The dull, purblind folly of
the very rich men; their greed and arrogance...and the corruption
in business and politics, have tended to produce a very unhealthy
condition of excitement and irritation in the popular mind, which
shows itself in the great increase in the socialistic propaganda.
Theodore Roosevelt, 1906
I think we are in a position,
after the experience of the last 20 years, to state two things:
in the first place, that a corporation may well be too large
to be the most efficient instrument of production and distribution,
and, in the second place, whether it has exceeded the point of
greatest economic efficiency or not, it may be too large to be
tolerated among the people who desire to be free.
Louis Brandeis, 1911
1898 was the beginning of great
industrial organization....Within a period of three years following,
149 such reorganizations were effected with total stock and bond
capitalization of $3,784,000,000....The success of these [re-]organization
led quickly on to a consolidation of combined industries, until
a mere handful of men controlled the industrial production of
No student of the economic changes in recent years can escape
the conclusion that the railroads, telegraphs, shipping, cable,
telephone, traction, express, mining, iron, steel, coal, oil,
gas, electric light, cotton, copper, sugar, tobacco, agricultural
implements and the food products are completely controlled and
mainly owned by these hundred men....With this enormous concentration
of business it is possible to create, artificially, periods of
prosperity and periods of panic.
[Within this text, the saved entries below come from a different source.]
At the r2SCAN+rVV10 level, the reaction O-H* + Ru(EtCp)(NC4H4) → O-Ru(EtCp)* + pyrrole (Ru(EtCp)(NC4H4) = (ethylcyclopentadienyl)(pyrrolyl)ruthenium) on methylated amorphous SiO2 (a model of SiOCH), with 2.8 Si-CH3 and 1.4 OH per nm² (1.45 nm² cell) (remark: one patch of a glass that a learned potential made; the slab may have a lower form) shows a Bader charge of the reacting O atom at the transition state of -1.56 e, a Bader charge of the reacting H atom at the transition state of 0.53 e, a Bader charge of the reacting Ru atom at the transition state of 0.77 e and a Bader charge of the reacting N atom at the transition state of -1.21 e. According to r2SCAN+rVV10, the reaction O-H* + GaCl3 → O-GaCl2* + HCl at a full inhibitor layer of (dimethylamino)trimethylsilane (bound by SiMe3(NMe2) + H* → SiC3H9* + C2H7N; 2.7 per nm²) on OH-terminated amorphous Al2O3 (7.2 OH nm⁻²) (simulation cell cross-section 1.11 nm²) (remark: one patch of a glass that a learned potential made; the slab has a lower form) has a Bader charge of the reacting O atom at the transition state of -1.50 e, a Bader charge of the reacting H atom at the transition state of 0.52 e, a Bader charge of the reacting Ga atom at the transition state of 1.79 e and a Bader charge of the reacting Cl atom at the transition state of -0.62 e.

Calculated properties

r2SCAN run on bcc iron Σ17(530)[001] symmetrical tilt grain boundary (remark: r2SCAN probably overstates its magnetism) finished: shortest Fe-Fe distance = 2.37 Å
Within DFT (PBEsol), In₂Al₂N₃As (Pm, no. 6) is found to have a density of states within about 0.2 eV of the Fermi level of 0.121 states/eV per atom.
Sn5C4Ge (Cm) was studied in hybrid DFT (HSE06), where its computed band gap equals 0.00 eV.
Within DFT (r2SCAN), LaY₂Cu₃O₆ (C2/m, no. 12) is found to have a density of 5.155 g/cm³, a mean distance to the nearest neighbour of 1.937 Å, a lattice constant a of 6.296 Å, a lattice constant b of 10.91 Å, a lattice constant c of 6.035 Å and a β of the conventional cell of 110.3 °.
Ti₅Au (Cmmm, no. 65) was studied in DFT (r2SCAN), where its volume equals 17.0 Å³/atom.
Within MACE-MPA-0 (machine-learned potential), CuAl3As2Se2 (P-4m2) is found to have a formation energy of -0.54 eV/atom.
4H-Ag (P63/mmc) (-2% biaxial strain in the (0001) plane) was studied in optB88-vdW (remark: doubtful), where its energy relative to the unstrained cell equals 9.998 meV/atom.
Within PET-OMat-S (machine-learned potential), YIrCoSi2 (I-4m2) is found to have a volume of 15.7 Å³/atom.
LaRuIrGa₂ (I4̄m2, no. 119) was studied in PET-OMat-S (machine-learned potential), where its formation energy equals -0.59 eV/atom.
Within DFT (PBEsol), rhombohedral perovskite LaCuO₃ (remark: without LO-TO splitting) is found to have a highest zone-center phonon of 591 cm-1.
Within r2SCAN+SOC, TlAsTe₂ (R3m, no. 160) (remark: doubtful: the gap is so narrow that the bands may be inverted) is found to have an electron effective mass of 0.18 m_e.
Li₂TiSe₃ (Imm2, no. 44) was studied in DFT (r2SCAN), where its computed band gap equals 1.83 eV.
Within HSE03, InZnAs₂ (P2/m, no. 10) is found to have a density of states within about 0.2 eV of the Fermi level of 0.332 states/eV per atom and a mean Fermi velocity of 8.497 10⁵ m/s.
First-principles data

compound; space group; system; functional; remark; substitution energy [eV]
Mg2ZnO3; P-3m1; N substituting for O (next to 3 Mg and 3 Zn), under +3% of biaxial strain in the (0001) plane ({111} on the underlying cubic axes), 1 in 12; PBEsol; -; 5.0
Cd₄S₂TeSe; Pmm2, #25; antimony incorporated on the selenium sublattice, 1 in 4; r2SCAN; -; 2.3
Pb3Se2Te; C2/m; Na substituting for Pb (site 2 of 2), 1 in 15; AM05; doubtful: it includes the strain energy of another functional's geometry; -0.6
SbSeI; Pnma; As substituting for Se, 1 in 8; LDA; doubtful: it includes the strain energy of another functional's geometry; 1.4
D019 Ti3Ga; P63/mmc; W substituting for Ti, 1 in 18; r2SCAN; -; 0.5
Li2NbBiO6; R3; Mo substituting for Bi, 1 in 4; PBE; doubtful: it includes the strain energy of another functional's geometry; -5.5
Ga3PAsSb; P3m1; Te substituting for Sb, 1 in 4; WC; doubtful: it includes the strain energy of another functional's geometry; 0.0
ThCr2Si2-type BaZn₂P₂; -; arsenic incorporated on the phosphorus sublattice, 1 in 10; PBEsol; -; 0.1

With r2SCAN, we obtain for Cs2SnBr6 (Fm-3m) (on the lattice of Cs2SnCl6) a mean NN distance of 2.851 Å and an average first-shell bond length around the Br site of 2.607 Å.
With PBE, we obtain for barium ferroniobate (Amm2, #38) a largest Fe–ligand distance in the first coordination shell of 2.267 Å.
Calculations on Sr$_3$Sn$_2$O$_7$ (Cmcm, #63) with r2SCAN yield a formation enthalpy of -2.61 eV atom⁻¹.
With PET-MAD-S 1.6 (machine-learned potential), we obtain for smithsonite (ZnCO3) (R-3c) (-3.6% uniaxial strain along [0001], other dimensions held) an energy difference ΔE with respect to the unstrained lattice of 6.161 meV/atom and a σ$_{uniaxial}$ (tensile > 0) of -6.061 GPa.
Calculations on WO3 (Pm-3m) (+3% biaxial strain in the (001) plane, other dimensions held) with PBEsol yield a lowest ω$_{opt}$(Γ) (< 0 if imaginary) of -390.8 1/cm.
With PBEsol, we obtain for MgNd$_2$Cu$_2$ (P4/mbm, #127) (biaxially strained by -1.6% in the (001) plane) a net spin moment of 1.50 μB/atom.
With PBEsol, we obtain for BaSnS$_2$ (R$\bar{3}$m, #166) a lowest ω$_{opt}$(Γ) (< 0 if imaginary) of 40.47 1/cm.
Calculations on LiAgF2 (Pmn21) with SevenNet-0+D3(BJ) (machine-learned potential) (remark: doubtful: it relaxed to a cell whose proportions differ from the given one's by over 8%) yield an atomic volume of 13.0 Å³ per atom.
With BLYP+D3, we obtain for NaMg$_4$LaP$_4$ (P2/m, #10) a harmonic average of the effective mass of holes over crystal directions of 0.373 mₑ.
Measurements on CdTiO3 (Pna21) find a volume of 11.03 Å³/atom (diffraction). With PBEsol, we obtain for cadmium metatitanate (Pnma, #62) an atomic volume of 10.9 Å³ per atom.
Calculations on Sr$_2$ZrTiO$_6$ (Amm2, #38) with PBEsol+U yield a conduction-band effective mass of 0.70 mₑ.
With revPBE, we obtain for Li$_2$CuW$_2$O$_8$ (P$\bar{1}$, #2) (+3% strain along [100], no Poisson relaxation) a conduction-band effective mass of 1.33 mₑ.
Calculations on M'-type yttrium orthotantalate (biaxially strained by -2.25% in the (001) plane) with PBE yield a harmonic average of the effective mass of holes over crystal directions of 1.855 mₑ, an energy difference ΔE with respect to the unstrained lattice of 10.85 meV/atom and an average of the two in-plane principal stresses (tension taken as positive) of -6.351 GPa.
Calculations on TiNbN$_2$ (P$\bar{6}$m2, #187) with PBE yield a formation enthalpy of -1.28 eV atom⁻¹.
Calculations on Ag$_2$AlGaS$_4$ (I$\bar{4}$, #82) with MS2 yield a formation enthalpy of -0.65 eV atom⁻¹.
Experiment gives PbO2 (P42/mnm) a volume of 13.88 Å³/atom (diffraction). With MACE-MPA-0 (machine-learned potential), we obtain for β-plumbic oxide (P4$_2$/mnm, #136) an atomic volume of 14.9 Å³ per atom.
With PBEsol, we obtain for In$_2$GaSb$_3$ (P3m1, #156) an atomic volume of 32.6 Å³ per atom.
With PET-OMat-S (machine-learned potential), we obtain for Co$_2$CuAg (P3m1, #156) a lowest ω$_{opt}$(Γ) (< 0 if imaginary) of 60.79 1/cm.
With PBE, we obtain for rocksalt potassium bromide (Fm$\bar{3}$m, #225) (external pressure of 1 GPa) a harmonic average of the effective mass of holes over crystal directions of 1.263 mₑ.
Calculations on ZnFeO$_2$ (P4/mmm, #123) with PBEsol yield an atomic volume of 9.8 Å³ per atom.
With LDA, we obtain for Ti$_3$Mn$_3$InAs (Amm2, #38) a net spin moment of 0.54 μB/atom.
With PBE+U, we obtain for Eu$_2$Au$_6$Al$_3$ (R$\bar{3}$c, #167) a calculated band gap on the k-point mesh, which may exceed the true gap (0 if below 0.1 eV) of 0.00 eV.
With PBE, we obtain for Li$_3$SeS$_2$ (P4/mmm, #123) a D(E) averaged from about 0.2 eV below to about 0.2 eV above E$_F$ of 0.311 states/eV per atom.
With PBEsol, we obtain for Ta$_3$IrSi$_4$ (Pm, #6) a D(E) averaged from about 0.2 eV below to about 0.2 eV above E$_F$ of 0.367 states/eV per atom.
formula; case; theory; remark; result
Sc at an Al site of the [1-10] Σ3 (112) symmetric tilt grain boundary in ordered L1_2 Al3Sc; Γ = 1/1.64 nm⁻² (antisite atoms); RPBE; not checked against measurements; segregation energy at the most stable site, relative to a substitutional site in bulk Al3Sc (negative = favorable segregation) -1.57 eV
outward diffusion of N at the ferromagnetic Co(0001) surface; 2.1 N atoms/nm², from its most stable site 2.15 to 4.3 Å deep to that up to 2.15 Å deep; r²SCAN+rVV10 on rescaled rev-vdW-DF2 geometries; -; overall activation barrier Ea (not ZPE-corrected) 1.74 eV
an isolated pair of neutral P and Ru atoms; lowest electronic state found, relative to the separate atoms; scalar-relativistic CCSD(T); not checked against measurements; "interatomic potential energy U(r) at r = 1.1 Å 60.92 eV; interatomic potential energy U(r) at r = 1.2 Å 36.43 eV; interatomic potential energy U(r) at r = 1.3 Å 21.10 eV; interatomic potential energy U(r) at r = 1.4 Å 11.41 eV; interatomic potential energy U(r) at r = 1.5 Å 5.251 eV; interatomic potential energy U(r) at r = 1.6 Å 1.420 eV"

Prices can be lowered or advanced
at the will of the "System."
Robert LaFollette, 1908
If the anti-trust people really
grasped the full meaning of what they said, and if they really
had the power or the courage to do what they propose, they would
be engaged in one of the most destructive agitations that America
has known. They would be breaking up the beginning of collective
organization, thwarting the possibility of cooperation, and insisting
upon submitting industry to the wasteful, the planless scramble
of little profiteers.
Walter Lippman, 1914
The effort to restore competition
as it was sixty years ago, and to trust for justice solely to
this proposed restoration of competition, is just as foolish
as if we should go back to the flintlocks of Washington's continentals
as a substitute for modern weapons of precision....Our purpose
should be, not to strangle business as an incident of strangling
combinations, but to regulate big corporations in a thoroughgoing
and effective fashion, so as to help legitimate business as an
incident to thoroughly and completely safeguarding the interests
of the people as a whole.
Attempt to sweep the country
back into the old era of ruthless competition, which would be
the direct consequence of a vigorous enforcement of the Sherman
[Anti-Trust] law, and there will return the evils of deceit and
fraud in business, violent fluctuations in prices, the deliberate
driving to the wall of weak concerns, and the eventual creation
of monopolies by survivors.
George W. Perkins
The Democratic party insists
that competition can and should be maintained in every branch
of private industry; that competition can be and should be restored
in those branches of industry in which it has been suppressed
by the trusts; and that, if at any future time monopoly should
appear to be desirable in any branch of industry, the monopoly
should be a public one--a monopoly owned by the people and not
by the capitalists.
Louis D. Brandeis
In particular, the party declares
for direct primaries for the nomination of State and National
offices, for nation wide preferential primaries for candidates
for the presidency; for the direct election of United States
Senators by the people; and we urge on the states...the initiative,
referendum, and recall....
The Progressive party, believing that no people can justly claim
to be a true democracy which denies equal political rights on
account of sex, pledges itself to the task of securing equal
suffrage to men and women alike.
We pledge our party to legislation that will compel strict limitation
of all campaign contributions and expenditures, and detailed
publicity of both before as well as after primaries and election....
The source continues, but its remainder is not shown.